HASAN Venture Capital has integrated AI across its investment processes to boost efficiency while maintaining its ethical investment principles. At the helm of this vision is Umar Munshi, Managing Partner at HASAN VC, who believes that AI is a technological advantage and a moral imperative in the evolving venture capital space.

The firm’s approach to due diligence exemplifies how AI can refine venture operations without compromising human insight. “AI is now embedded in our analyst processes to augment and empower our team to carry out faster and better evaluation of startups,” Munshi shares in an email interview with e27.

The firm has significantly enhanced its decision-making efficiency by integrating AI tools to collate and interpret data from various formats, including video interviews and documents. Yet, this acceleration in analysis is balanced by human judgment.

“We directly benefit from AI at low cost now, while simultaneously recognising the value of human input, perspective and intuition,” says Munshi. This hybrid model fosters an investment process that is “more intelligent, ethical, and geared toward long-term value.”

AI for portfolio empowerment

HASAN Venture Capital’s application of AI doesn’t stop at internal operations. As a venture capital firm with a strong focus on halal innovation, the firm actively helps its investee companies integrate AI in ways that align with their values.

“We promote a knowledge-sharing culture within our founders’ community,” explains Munshi. “We assist investees in strategic grants, global networks, and ecosystem bridges—specifically those aimed at scaling values-based AI-powered businesses.”

One striking example is Qara’a, an AI-powered Quran learning app within the HASAN VC portfolio. The platform personalises learning for over two million users worldwide using machine learning, while adhering to strict ethical guidelines.

“All content is reviewed by qualified scholars, ensuring integrity and trust,” Munshi notes. “This reflects our broader vision: technology should serve humanity, not exploit it.”

With AI now saturating startup narratives, distinguishing substance from spin has become crucial. “We have observed that some companies engage in AI-washing, marking exaggerations of their use of AI,” Munshi cautions. HASAN Venture Capital counters this by examining the tangible impact of AI implementations.

Their evaluation framework is rooted in the AAOIFI Shariah principles, guided by Islamic finance ethics. With Adl Advisory as their Shariah advisor, every potential investment undergoes rigorous screening of commercial, legal, and financial practices to ensure justice and participatory investment terms.

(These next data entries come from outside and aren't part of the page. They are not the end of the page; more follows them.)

Relaxed crystal structures

CaMgSn (Pnma), relaxed in PBE:
{"group": "Pnma", "cell": {"a": 7.875, "b": 4.719, "c": 8.817}, "sites": [["Ca", "4c", 0.0196, 0.25, 0.6837], ["Mg", "4c", 0.1443, 0.25, 0.0627], ["Sn", "4c", 0.265, 0.25, 0.3835]]}

BaMg2Si2 (I4/mmm), relaxed in PBE:
{"group": "I4/mmm", "cell": {"a": 4.652, "c": 11.079}, "sites": [["Ba", "2a", 0, 0, 0], ["Mg", "4d", 0, 0.5, 0.25], ["Si", "4e", 0, 0, 0.3882]]}

MgNiBi (F-43m), relaxed in PBE:
{"group": "F-43m", "cell": {"a": 6.278}, "sites": [["Mg", "4a", 0, 0, 0], ["Ni", "4c", 0.25, 0.25, 0.25], ["Bi", "4b", 0.5, 0.5, 0.5]]}

CaMgSi (P4/nmm), relaxed in PBE:
{"group": "P4/nmm", "origin": 2, "cell": {"a": 4.381, "c": 7.325}, "sites": [["Mg", "2a", 0.75, 0.25, 0], ["Ca", "2c", 0.25, 0.25, 0.6542], ["Si", "2c", 0.25, 0.25, 0.2327]]}

MgZrBi (P4/nmm), relaxed in PBE:
{"group": "P4/nmm", "origin": 2, "cell": {"a": 4.434, "c": 7.567}, "sites": [["Zr", "2a", 0.75, 0.25, 0], ["Mg", "2c", 0.25, 0.25, 0.6937], ["Bi", "2c", 0.25, 0.25, 0.2962]]}

MgZrSb (P4/nmm), relaxed in PBE:
{"group": "P4/nmm", "origin": 2, "cell": {"a": 4.367, "c": 7.398}, "sites": [["Zr", "2a", 0.75, 0.25, 0], ["Mg", "2c", 0.25, 0.25, 0.6788], ["Sb", "2c", 0.25, 0.25, 0.2873]]}

MgHfBi (P4/nmm), relaxed in PBE:
{"group": "P4/nmm", "origin": 2, "cell": {"a": 4.392, "c": 7.587}, "sites": [["Hf", "2a", 0.75, 0.25, 0], ["Mg", "2c", 0.25, 0.25, 0.6982], ["Bi", "2c", 0.25, 0.25, 0.2995]]}

MgNbSn (P4/nmm), relaxed in PBE:
{"group": "P4/nmm", "origin": 2, "cell": {"a": 4.178, "c": 7.371}, "sites": [["Nb", "2a", 0.75, 0.25, 0], ["Mg", "2c", 0.25, 0.25, 0.6788], ["Sn", "2c", 0.25, 0.25, 0.2824]]}

Relaxed point defects in Sn2Ti2Ga2O9 (Pbam)

Each is one defect in a periodic cell, named by the atoms that it adds and removes. Nearby atoms may have rearranged, and its site needn't be the most stable one. Unless it was free, the lattice is the bulk crystal's, which may come from another functional.

One interstitial Sn atom (Ga8O36Sn9Ti8, charge +2), loosely relaxed in r2SCAN:
61
Lattice="8.0308 0 5.9165 -8.0308 0 5.9165 0 -8.2849 5.9165" pbc="T T T"
Ga 1.126 -1.328 3.047
O 2.91 -0.737 3.068
Ti 0.083 -4.225 4.434
Ti 4.136 -0.062 4.395
O 1.052 -2.536 4.468
O -3.193 -1.839 4.464
Sn -2.605 -5.508 5.929
O 1.215 -4.805 5.926
O -1.083 -3.715 5.928
Sn 2.607 -2.748 5.925
Sn -1.679 -1.743 5.93
Sn 6.757 -1.256 5.929
O -5.247 -0.651 5.927
O 2.914 -0.486 5.926
O 2.839 -6.712 7.41
O -0.99 -5.876 7.386
Ti 0.084 -4.223 7.42
O 1.055 -2.536 7.385
O -7.05 -2.428 7.44
O -3.199 -1.842 7.39
O 5.193 -1.625 7.422
Ti 4.128 -0.062 7.453
O 4.123 -4.226 8.359
Ga 2.893 -5.477 8.8
O -6.929 -4.916 8.809
O -1.093 -3.452 8.826
Ga 1.129 -1.33 8.808
O 2.912 -0.741 8.791
Ga -1.179 -6.906 8.882
O 6.943 -3.444 8.947
Ga -2.869 -2.832 8.92
Ga 5.166 -2.83 8.853
O -2.907 -7.61 8.97
Ga -5.141 -5.483 8.967
O 1.106 -4.909 8.964
O -0.005 -8.233 9.274
O -3.923 -4.222 9.404
O 3.275 -6.475 10.317
Ti -0.029 -4.076 10.343
O 0.97 -2.426 10.334
Ti -4.092 -8.267 10.367
O -5.193 -6.715 10.357
O 7.031 -5.873 10.385
O -1.152 -5.788 10.416
O -2.836 -1.628 10.35
O -2.98 -7.698 11.843
O 5.227 -7.702 11.844
Sn -6.756 -7.066 11.838
Sn 1.949 -6.67 11.834
O 1.065 -4.67 11.844
O -1.244 -3.505 11.844
Sn 2.625 -2.786 11.842
Sn -0.678 -7.377 11.853
Sn -3.031 -4.962 11.854
Ti -4.096 -8.266 13.316
O -1.155 -5.779 13.277
Ti -0.027 -4.075 13.349
O 3.264 -6.482 13.363
O 0.004 -8.227 14.416
O -2.9 -7.62 14.714
Ga -1.175 -6.906 14.809

One interstitial Sn atom (Ga8O36Sn9Ti8, charge +3, atomic moments summing to 0.9 μB), loosely relaxed in r2SCAN:
61
Lattice="8.0308 0 5.9165 -8.0308 0 5.9165 0 -8.2849 5.9165" pbc="T T T"
Ga 1.125 -1.336 3.013
O 2.911 -0.766 3.012
Ti 0.075 -4.223 4.421
Ti 4.113 -0.074 4.357
O 0.992 -2.502 4.472
O -3.01 -1.765 4.465
Sn -2.636 -5.534 5.93
O 1.173 -4.783 5.927
O -1.118 -3.626 5.928
Sn 2.55 -2.684 5.923
Sn -1.572 -1.687 5.929

Relaxed structures: Ta3Nb2C5

In Ta3Nb2C5, every Nb atom was replaced by Ti or W. Each began in the structure of Ta3Nb2C5, and the atoms and the lattice relaxed within its symmetry.

Ta3Nb2C5 (C2/m), relaxed in WC (SIESTA):
{"group": "C2/m", "cell": {"a": 9.97, "b": 4.46, "c": 7.051, "beta": 134.98}, "sites": [["C", "2a", 0, 0, 0], ["C", "4i", 0.0979, 0.5, 0.3988], ["C", "4i", 0.203, 0, 0.8044], ["Nb", "4i", 0.1002, 0, 0.4015], ["Ta", "2b", 0, 0.5, 0], ["Ta", "4i", 0.2009, 0.5, 0.7996]]}

Ta3Ti2C5 (C2/m), relaxed in r2SCAN (VASP):
{"group": "C2/m", "cell": {"a": 9.871, "b": 4.424, "c": 6.98, "beta": 134.97}, "sites": [["C", "2a", 0, 0, 0], ["C", "4i", 0.1017, 0.5, 0.8026], ["C", "4i", 0.1966, 0, 0.5978], ["Ta", "2b", 0, 0.5, 0], ["Ta", "4i", 0.2011, 0.5, 0.6042], ["Ti", "4i", 0.1009, 0, 0.7988]]}

Ta3Ti2C5 (C2/m), relaxed in PBEsol (Quantum ESPRESSO):
{"group": "C2/m", "cell": {"a": 9.798, "b": 4.393, "c": 6.93, "beta": 134.99}, "sites": [["C", "2a", 0, 0, 0], ["C", "4i", 0.1022, 0.5, 0.8032], ["C", "4i", 0.1961, 0, 0.5976], ["Ta", "2b", 0, 0.5, 0], ["Ta", "4i", 0.2005, 0.5, 0.603], ["Ti", "4i", 0.1009, 0, 0.7993]]}

Ta3Ti2C5 (C2/m), relaxed in WC (SIESTA):
{"group": "C2/m", "cell": {"a": 9.832, "b": 4.407, "c": 6.953, "beta": 134.98}, "sites": [["C", "2a", 0, 0, 0], ["C", "4i", 0.1021, 0.5, 0.8031], ["C", "4i", 0.1963, 0, 0.5977], ["Ta", "2b", 0, 0.5, 0], ["Ta", "4i", 0.2005, 0.5, 0.603], ["Ti", "4i", 0.1011, 0, 0.7994]]}

Ta3W2C5 (C2/m), relaxed in r2SCAN (VASP):
{"group": "C2/m", "cell": {"a": 9.907, "b": 4.416, "c": 7.0, "beta": 134.67}, "sites": [["C", "2a", 0, 0, 0], ["C", "4i", 0.1062, 0.5, 0.4044], ["C", "4i", 0.2064, 0, 0.8081], ["Ta", "2b", 0, 0.5, 0], ["Ta", "4i", 0.1996, 0.5, 0.7934], ["W", "4i", 0.0872, 0, 0.4027]]}

Ta3W2C5 (C2/m), relaxed in PBEsol (Quantum ESPRESSO):
{"group": "C2/m", "cell": {"a": 9.832, "b": 4.395, "c": 6.955, "beta": 134.79}, "sites": [["C", "2a", 0, 0, 0], ["C", "4i", 0.1057, 0.5, 0.4042], ["C", "4i", 0.2039, 0, 0.8048], ["Ta", "2b", 0, 0.5, 0], ["Ta", "4i", 0.1989, 0.5, 0.7954], ["W", "4i", 0.0913, 0, 0.4016]]}

Ta3W2C5 (C2/m), relaxed in WC (SIESTA):
{"group": "C2/m", "cell": {"a": 9.874, "b": 4.412, "c": 6.982, "beta": 134.8}, "sites": [["C", "2a", 0, 0, 0], ["C", "4i", 0.1055, 0.5, 0.4041], ["C", "4i", 0.2044, 0, 0.8053], ["Ta", "2b", 0, 0.5, 0], ["Ta", "4i", 0.1992, 0.5, 0.7954], ["W", "4i", 0.0907, 0, 0.4015]]}

Ta3W2C5 (C2/m), held on the lattice of Ta3Nb2C5, relaxed in r2SCAN (VASP):
{"group": "C2/m", "cell": {"a": 9.996, "b": 4.477, "c": 7.07, "beta": 134.98}, "sites": [["C", "2a", 0, 0, 0], ["C", "4i", 0.1059, 0.5, 0.4044], ["C", "4i", 0.2064, 0, 0.8082], ["Ta", "2b", 0, 0.5, 0], ["Ta", "4i", 0.2006, 0.5, 0.7937], ["W", "4i", 0.087, 0, 0.4041]]}

Ta3W2C5 (C2/m), held on the lattice of Ta3Nb2C5, relaxed in PBEsol (Quantum ESPRESSO):
{"group": "C2/m", "cell": {"a": 9.927, "b": 4.445, "c": 7.021, "beta": 134.97}, "sites": [["C", "2a", 0, 0, 0], ["C", "4i", 0.1057, 0.5, 0.4045], ["C", "4i", 0.2042, 0, 0.8051], ["Ta", "2b", 0, 0.5, 0], ["Ta", "4i", 0.1995, 0.5, 0.7955], ["W", "4i", 0.0903, 0, 0.402]]}

Ta3W2C5 (C2/m), held on the lattice of Ta3Nb2C5, relaxed in WC (SIESTA):
{"group": "C2/m", "cell": {"a": 9.969, "b": 4.46, "c": 7.051, "beta": 134.98}, "sites": [["C", "2a", 0, 0, 0], ["C", "4i", 0.1057, 0.5, 0.4044], ["C", "4i", 0.2046, 0, 0.8056], ["Ta", "2b", 0, 0.5, 0], ["Ta", "4i", 0.1998, 0.5, 0.7953], ["W", "4i", 0.0899, 0, 0.4022]]}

Beyond compliance, the firm prioritises startups with authentic market fit and a community-first ethos. “Our focus lies on businesses that operate within expanding markets and cater to underserved populations, including Muslim communities,” says Munshi. “Founders must show deep passion, strong values, and a commitment to solving real-world problems.”

A future of purposeful, AI-driven investing

Looking ahead, HASAN Venture Capital views AI as a catalyst for ethical transformation in venture capital. Munshi envisions a future where “AI offers new ways to measure impact, improve transparency, and scale values-driven innovation.” This aligns with a model that Munshi refers to as the “camel startup model”—emphasising resilience, capital efficiency, and sustainable growth over rapid, risky expansion.

“We’re not interested in hype,” Munshi asserts. “We are actively supporting AI ventures that align with Shariah principles and embody the camel ethos: companies built to endure, deliver consistent value, and grow responsibly.”

This long-term outlook, coupled with a principled investment framework, sets the firm apart in a crowded, sometimes ethically ambiguous, venture landscape. “At HASAN.VC, we prioritise long-term value over short-term trends, challenging the conventional VC mindset that often favours quick gains and fast exits over real, enduring potential,” says Munshi.